0

I do realize this has already been addressed here (e.g., Removing duplicates in the lists), Accessing the index in 'for' loops?, Append indices to duplicate strings in Python efficiently and many more...... Nevertheless, I hope this question was different.

Pretty much I need to write a program that checks if a list has any duplicates and if it does, returns the duplicate element along with the indices.

The sample list sample_list

sample = """An article is any member of a class of dedicated words that are used with noun phrases to
mark the identifiability of the referents of the noun phrases. The category of articles constitutes a
part of speech. In English, both "the" and "a" are articles, which combine with a noun to form a noun
phrase."""

sample_list = sample.split()
my_list = [x.lower() for x in sample_list]

len(my_list)
output: 55

The common approach to get a unique collection of items is to use a set, set will help here to remove duplicates.

unique_list = list(set(my_list))
len(unique_list)
output: 38

This is what I have tried but honestly, I don't know what to do next...

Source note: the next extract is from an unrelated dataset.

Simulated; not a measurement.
{"formula": "Hf4NbZn5", "space_group": "P4/mmm", "property": "Bader charges", "method": {"name": "r²SCAN, with Bader's analysis of the density", "program": "our DFT code", "known_error": "In our tests on over 100 crystals, our DFT code's and VASP's mean charges of an element differed by 0.01 e in the median, and by about 0.3 e at most, in perchlorates, where our DFT code's match a calculation with all the electrons."}, "notes": ["Sites are numbered by element in the order of the structure's list, and are given only where an element's atoms differ by 0.05 e or more.", "A Bader charge is not an oxidation state: in a salt it's usually smaller, and in an alloy it also counts how the atoms share the space.", "Our own script averages the atoms' charges, and gives any maximum of the density on a bond between two like atoms of a non-metal or metalloid to those atoms.", "Electrons between the atoms, as in an electride, count as an atom's unless the density has a maximum there.", "The values leave out spin–orbit coupling."], "caution": "The crystal's structure or ground state is in some doubt; see the notes after the results.", "values": {"mean_charges_e": {"Hf": 1.1, "Nb": 0.51, "Zn": -0.98}, "charges_of_unlike_sites_e": {"Hf1": 1.13, "Hf2": 1.07, "Zn1": -1.06, "Zn2": -0.84, "Zn3": -1.08}, "mean_basin_volumes_Å3": {"Hf": 16.5, "Nb": 17.2, "Zn": 18.0}}, "structure": {"cell": {"a": 3.326, "c": 15.661}, "sites": [["Hf", "2g", 0, 0, 0.1924], ["Hf", "2g", 0, 0, 0.3974], ["Nb", "1a", 0, 0, 0], ["Zn", "1d", 0.5, 0.5, 0.5], ["Zn", "2h", 0.5, 0.5, 0.0927], ["Zn", "2h", 0.5, 0.5, 0.2944]], "relaxed_in": "r²SCAN", "starting_structure": "a calculated one from the Alexandria database"}, "ground_state": {"method": "r²SCAN", "program": "our DFT code", "energy_above_hull_meV_per_atom": 60, "magnetic_order": "antiferromagnetic"}, "notes_on_the_results": {"notes": ["The remaining notes are on the crystal's structure and ground state.", "Only some starts reach its moments, and DFT often gives such a metal moments that the real one lacks, so this one's may not be real."]}, "run_times": {"this_property": ["Our DFT code, r²SCAN single point with Bader charges (20 atoms, 256 k-points, spin-polarised): 87 s on 16 vCPUs (Intel Xeon)."]}}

from functools import partial

def list_duplicates_of(seq,item):
    start_at = -1
    locs = []
    while True:
        try:
            loc = seq.index(item,start_at+1)
        except ValueError:
            break
        else:
            locs.append(loc)
            start_at = loc
    return locs

dups_in_source = partial(list_duplicates_of, my_list)

for i in my_list:
    print(i, dups_in_source(i))

This returns all the elements with indices and duplicate indices

an [0]
article [1]
.
.
.
form [51]
a [6, 33, 48, 52]
noun [15, 26, 49, 53]
phrase. [54]

Here I want to return only duplicate elements along with their indices like below

of [5, 8, 21, 24, 30, 35]
a [6, 33, 48, 52]
are [12, 43]
with [14, 47]
.
.
.
noun [15, 26, 49, 53]
Ailurophile
  • 2,552
  • 7
  • 21
  • 46
  • You might want to first remove from `sample` anything that isn't an alpha or space character. – Booboo Feb 10 '21 at 12:15

1 Answers1

1

You could do something along these lines:

from collections import defaultdict

indeces = defaultdict(list)

for i, w in enumerate(my_list):
    indeces[w].append(i)

for k, v in indeces.items():
    if len(v) > 1:
        print(k, v)

of [5, 8, 21, 24, 30, 35]
a [6, 33, 48, 52]
are [12, 43]
with [14, 47]
noun [15, 26, 49, 53]
to [17, 50]
the [19, 22, 25, 28]

This uses collections.defaultdict and enumerate to efficiently collect the indeces of each word. Ridding this of duplicates remains a simple conditional comprehension or loop with an if statement.

user2390182
  • 72,016
  • 6
  • 67
  • 89